Hate crime legislation does not create new types of crime, but instead means that an additional element can be added to the charge when somebody is prosecuted for an act which would have been criminal anyway. This recognises the fact that hate crimes don’t just harm victims directly but also send a message of intimidation to other people like them. In addition to investigating potential hate crimes, police keep a record of hate incidents reported to them. This does not have the effect of criminalising individuals but helps them to notice if particular communities are being targeted more than usual – information which can be useful when doing preventative work aimed at discouraging crime.
Members of the Gypsy Traveller community report that, although they have received support from some individual officers, the police are often slow to investigate reports of crime against them, and it is even harder to achieve a prosecution.
“I feel like no-one cares”
On 7 March 2023, Perth woman Jacqueline Mccallum was visiting her local bakery to buy food for her family when she was allegedly threatened by a man who referred to her as a ‘mink’, a term of abuse commonly used against Gypsy Travellers. At the time of the incident, which is believed to have been caught on CCTV, she was on the phone to a friend, Roseanna McPhee, who overheard what happened and has confirmed her description of events. The friend helped her make a complaint to the police and the man was charged with racially aggravated harassment. The Crown Office and Procurator Fiscal Service subsequently dropped the case, however, stating that “the facts which can be proved do not disclose a crime known to the law of Scotland.”

“I feel nervous. I can’t sleep. I see that man’s face,” said Mccallum, who was on her own when the incident occurred and says she now hesitates to go out because she doesn’t feel safe. Suffering from anxiety, she expressed her concern about the dangers of letting people think they can get away with such behaviour.
“I feel that no Traveller or Gypsy girl or woman is safe in public because of what happened to me. I have thought ‘What’s the point in being on this earth when I and my family are called horrible names and can get treated like this and no one cares?’ I feel so sad and alone.”
Part of a pattern
McPhee says that Mccallum’s experience chimes with her own experience as a member of the Gypsy Traveller community.
She recalled an incident in which she was harassed by a woman who “gave directions to my chalet in the woods and said that there was no CCTV and told people to burn it.” Despite the use of the same bigoted language, she says that Police Scotland “refused three times to charge her because ‘mink’ was not a racially aggravated slur and I was not a member of a ‘race’.”

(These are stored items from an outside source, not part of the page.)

VBiO4 (Cmcm), (0 0 1) face, from the bulk band edges by ML-r²SCAN -> ionization potential 6.12 eV
Tm2Cu2O5 (Pna21), (0 1 0) face by ML-r²SCAN+U -> E_surf 1.34 J/m2
cuprite Cu2O (110)/cubic TlBr (110) by ML-r²SCAN+rVV10 (remark: this method failed a lab check) -> interface separation energy 0.98 J/m2
Au2Ag2La (I4/mmm), neutral V_Au defect, in the gold-rich limit by ML-r²SCAN -> formation enthalpy 1.15 eV
amorphous La2O3/B2O3/MgO-doped SiO2 (10.8 mol% La2O3, 2.8 mol% B2O3 and 2.3 mol% MgO) by ML-r²SCAN+rVV10 (remark: a learned potential made the glass) -> mass density (ρ) 3.17 g/cm3
FrUP2Se8 (P-3m1) by ML-HSE06 -> estimated E_gap 1.69 eV
RbBrO3 (R3m) by ML-r²SCANh -> optical dielectric constant 2.61
VFeO3 (R-3) by ML-HSE06, on the structure from r²SCAN+U -> optical dielectric constant 6.68
CdCa2Sr4BaS8 (I-4) by ML-r²SCAN+rVV10 (remark: without LO-TO splitting) -> top zone-centre optical mode 277 1/cm
SnBe3MgB3P3O18 (P-6c2) by ML-r²SCAN, quasi-harmonic to first order -> αV/3 at room temperature (r2SCAN) 1.5 ×10⁻⁶ K⁻¹
BiPu2Na3Se3S3 (P2/m), neutral V_Na defect, in the sodium-rich limit by ML-r²SCAN -> formation enthalpy 2.41 eV
InMnPbCl5 (C2/c) by ML-r²SCAN+U+rVV10 -> electron effective mass m* 1.37 mₑ
interface between crystalline TiZrN2 and amorphous SiO2 by ML-r²SCAN (remark: a learned potential made the glass; this method failed a lab check) -> effective work function 3.27 eV
PuLa2K3S6 (C2/m) by ML-r²SCAN+rVV10 -> elastic shear modulus 24.7 GPa
amorphous Sb58Zn28Sn14 oxide by ML-r²SCAN (remark: a learned potential made the glass) -> total dielectric constant (electronic + ionic) 14.6
amorphous In64Sn23Zn13 oxide by ML-r²SCAN+rVV10 (remark: a learned potential made the glass) -> modulus of elasticity in tension 111 GPa
Ta2Nb3Al (Cmmm) by ML-r²SCAN -> estimated E_gap 0.00 eV
GaCa3P3 (Cmce) by ML-r²SCAN+rVV10 (remark: without LO-TO splitting) -> top zone-centre optical mode 359 1/cm
orthorhombic GaAgSe2, Mg_Ag defect by ML-r²SCAN with HSE06 band edges (remark: further charges may be stable) -> (0/+) thermodynamic transition level above the valence band edge 1.55 eV
junction between In0.3125Ga0.6875As0.6875P0.3125 and AlAs on a (001) GaAs substrate by ML-HSE06 with spin–orbit coupling (remark: this method failed a lab check) -> conduction band discontinuity ΔEc (positive if higher in AlAs) 0.21 eV
film of NiAl (110) on K-terminated KMgF3 (001) by ML-r²SCAN+rVV10 (remark: this method failed a lab check) -> work of interfacial separation per unit area 0.35 J/m2
amorphous Bi0.7La0.3O1.5 by ML-r²SCAN with HSE06's shift (remark: a learned potential made the glass; this method failed a lab check) -> estimated Eg (Tauc) 3.08 eV
OsScGe3 (R-3m) by ML-r²SCAN -> estimated E_gap 0.00 eV
HfCr2SrO6 (R3) by ML-r²SCAN+U -> hole effective mass 8.5 mₑ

She noted that two people have previously been taken to court in Perthshire over an incident in which they referred to people as ‘tinks’, but that responses from the authorities are inconsistent and have worsened significantly in recent years.
“When someone calls you a ‘dirty tink’ or ‘mink’, that is extremely personal and is deeply wounding because it always triggers all of those other times over the years when you have been called those names,” she said.
“It is a very isolating experience because you know that neither police, courts or any of the regulatory bodies will do anything about it.
“There is no support for invisible minorities in Scotland facing racism and consequences of racism such as discrimination in employment, healthcare and housing, which is all too often attributed to ‘poverty’ in order to disguise the root cause.”

There are approximately 15,000 to 20,000 Gypsy Travellers in Scotland. In 2013 the Scottish Human Rights Commission described discrimination against them as “the last bastion of respectable racism.”
Between 2019 and 2021 the Scottish Government carried out research aimed at identifying problems faced by the community and putting in place a series of actions designed to help them, but Gypsy Travellers themselves say that they have yet to see any material benefit from this.
For hate crime legislation to be effective, members of vulnerable minority groups need to know that it will be properly applied, and need to be confident that the Scottish Government, police, and prosecutors are fully committed to providing the protections that enable them to feel safe in their day to day lives.
Please note that the term ‘Gypsy Traveller’ has been approved of by the specific people involved in this article.